Under Scottish law, a surviving spouse, civil partner and children are entitled to certain legal rights out of the person's moveable estate regardless of whether the deceased died testate (having made a will) or intestate. A moveable estate includes things such as shares, cars, furniture, money and jewellery.
The consequences of not making a will:
- Delays would be incurred in trying to find out whether or not you did, in fact, leave a will, and in tracing your possessions.
- Delays would occur in the necessary formalities required before your estate can be distributed.
- Your next of kin will usually be appointed to sort out your estate, and he or she might not be the best person to do the job.
- The law dictates who will inherit your estate and in what proportions, depending on whether you were married and/or have any children or grandchildren.
- You may not have control over who looks after your children.
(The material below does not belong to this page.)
at 1.6 Å, which ranks 0.32 J/m² behind: electron barrier 1.32 eV, hole barrier 0.72 eV, dipole +0.74 eV and work of separation 0.02 J/m², with a bare work function of 5.39 eV for NiS and S–Zn nearest across (its joined cell's furthest atom, of S, moved 1.01 Å; less sure, for a rearranged bare slab)"], "bonding": "shortest distance across 2.37 Å (S–Zn, the film's atom first); contacts within 1.17 times their covalent radii and 0.7 Å of both atoms' shortest: S–Zn 2.9 per nm² at 2.37–2.50 Å, Ni–Zn 1.0 per nm² at 2.47 Å, Ni–Te 2.9 per nm² at 2.59–2.95 Å, S–Te 1.0 per nm² at 2.75 Å", "structure": {"cell_A": [[4.303, 6.085, 0.0], [-12.909, 6.085, 0.0], [0.0, 0.0, 46.08]], "symbols": "Zn Te Zn Te Zn Te Zn Te Zn Te Zn Te Zn Te Zn Te Zn Te Zn Te Zn Te Zn Te Zn Te Zn Te Zn Te Zn Te Zn Te Zn Te Zn Te Zn Te Zn Te Zn Te Zn Te Zn Te Zn Te Zn Te Zn Te Zn Te Zn Te Zn Te Zn Te Zn Te Zn Te Zn Te Zn Te Zn Te S Ni Ni S Ni S S Ni Ni S Ni S S Ni Ni S Ni S S Ni Ni S Ni S S Ni Ni S Ni S S Ni Ni S Ni S S Ni Ni S Ni S S Ni Ni S Ni S S Ni Ni S Ni S S Ni Ni S Ni S S Ni Ni S Ni S S Ni Ni S Ni S S Ni Ni S Ni S S Ni Ni S Ni S S Ni Ni S Ni S S Ni Ni S Ni S S Ni Ni S Ni S S Ni Ni S Ni S", "substrate_atoms": 72, "positions_from_the_learned_potential_A": [[-8.61, 5.62, 7.71], [-6.46, 10.49, 6.98], [-6.46, 9.14, 9.24], [-8.61, 7.61, 9.34], [-8.61, 12.16, 11.49], [-6.45, 10.63, 11.45], [-6.45, 9.13, 13.61], [-8.61, 7.61, 13.61], [-8.61, 6.09, 15.76], [-6.45, 10.65, 15.76], [-6.45, 9.13, 17.92], [-8.61, 7.61, 17.92], [-8.6, 6.18, 20.11], [-6.42, 10.71, 20.03], [-6.36, 9.3, 22.23], [-8.54, 7.8, 22.21], [-8.43, 6.09, 24.13], [-6.21, 10.68, 24.42], [-4.31, 5.62, 7.71], [-6.46, 4.4, 6.98], [-6.46, 3.06, 9.24], [-4.31, 7.61, 9.34], [-8.61, 6.07, 11.49], [-6.45, 4.55, 11.45], [-2.15, 9.13, 13.61], [-4.3, 7.61, 13.61], [-4.3, 6.09, 15.76], [-6.45, 4.56, 15.76], [-2.15, 9.13, 17.92], [-4.3, 7.61, 17.92], [-4.29, 6.09, 20.08], [-6.46, 4.62, 20.02], [-2.1, 9.02, 22.01], [-4.31, 7.66, 22.22], [-4.25, 6.37, 24.56], [-6.26, 4.63, 23.97], [-8.61, 11.7, 7.71], [2.15, 4.4, 6.98], [2.15, 3.06, 9.24], [-0.0, 1.53, 9.34], [0.0, 6.07, 11.49], [2.15, 4.55, 11.45], [2.15, 3.04, 13.61], [0.0, 1.52, 13.61], [0.0, 0.0, 15.76], [2.15, 4.56, 15.76], [2.15, 3.04, 17.92], [-0.0, 1.52, 17.92], [0.0, 0.01, 20.07], [2.16, 4.55, 20.08], [2.12, 3.08, 22.29], [0.03, 1.5, 22.24], [-8.5, 12.0, 24.25], [2.01, 4.64, 24.4], [-0.01, 5.62, 7.71], [-2.15, 4.4, 6.98], [-2.15, 3.06, 9.24], [-0.0, 7.61, 9.34], [-4.3, 6.07, 11.49], [-2.15, 4.55, 11.45], [-2.15, 3.04, 13.61], [-0.0, 7.61, 13.61], [0.0, 6.09, 15.76], [-2.15, 4.56, 15.76], [-2.15, 3.04, 17.92], [-0.0, 7.61, 17.92], [-0.01, 6.0, 20.02], [-2.18, 4.51, 20.08], [-2.22, 2.81, 22.11], [-0.06, 7.44, 22.21], [-0.31, 5.9, 24.36], [-2.47, 4.45, 24.13], [-8.21, 9.28, 39.1], [-8.6, 4.35, 38.55], [-7.22, 7.94, 37.45], [-5.1, 8.63, 37.55], [-8.62, 4.51, 36.14], [-8.03, 9.3, 35.88], [-4.82, 7.79, 34.31], [-6.86, 9.07, 33.97], [-4.69, 9.49, 32.73], [-8.31, 10.3, 32.74], [-6.86, 9.06, 31.5], [-4.81, 7.78, 31.13], [-8.03, 9.28, 29.62], [-8.6, 4.54, 29.31], [-7.23, 7.98, 28.02], [-5.08, 8.59, 27.77], [-8.72, 4.41, 26.84], [-8.28, 9.29, 26.46], [-1.75, 6.23, 39.1], [-2.15, 1.3, 38.55], [-0.77, 4.9, 37.45], [1.36, 5.59, 37.55], [-2.17, 1.46, 36.14], [-1.58, 6.26, 35.88], [1.63, 4.74, 34.31], [-0.4, 6.02, 33.97], [1.77, 6.44, 32.73], [-1.86, 7.26, 32.74], [-0.4, 6.02, 31.5], [1.63, 4.74, 31.17], [-1.65, 6.29, 29.6], [-2.21, 1.5, 29.35], [-0.74, 4.95, 28.06], [1.37, 5.72, 28.03], [-2.09, 1.42, 26.96], [-1.44, 6.44, 26.47], [3.98, 6.23, 39.1], [-9.32, 7.39, 38.55], [-7.94, 10.98, 37.45], [-10.12, 5.59, 37.55], [-9.34, 7.55, 36.14], [-0.14, 0.17, 35.88], [-9.84, 4.74, 34.31], [-11.88, 6.02, 33.97], [-9.71, 6.44, 32.73], [-0.42, 1.17, 32.74], [-11.88, 6.02, 31.5], [-9.82, 4.73, 31.16], [-0.14, 0.16, 29.64], [-9.32,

- More inheritance tax may be payable.
- An unintended beneficiary may inherit something from your estate.
The rules do not recognise unmarried partners
Couples who are not married or who have not registered a civil partnership do not automatically inherit from each other when one partner dies unless there is a legally sound will.
However, if you were living with your partner, you may have rights as a 'cohabitant.' Under Scottish law, a cohabitant is a person who is or was living with another person as if they were husband and wife, two people of the same sex or civil partners.
In deciding whether you are or were a cohabitant and entitled to a share of your partner's estate, the court will consider several factors. These include:
- The length of time you lived together.
- The size of the estate.
- Other benefits you might receive from your partner, such as the proceeds of a pension scheme.
- Claims on the estate from other people.
THE FINANCIAL CONDUCT AUTHORITY DOES NOT REGULATE INHERITANCE TAX PLANNING AND WILL WRITING.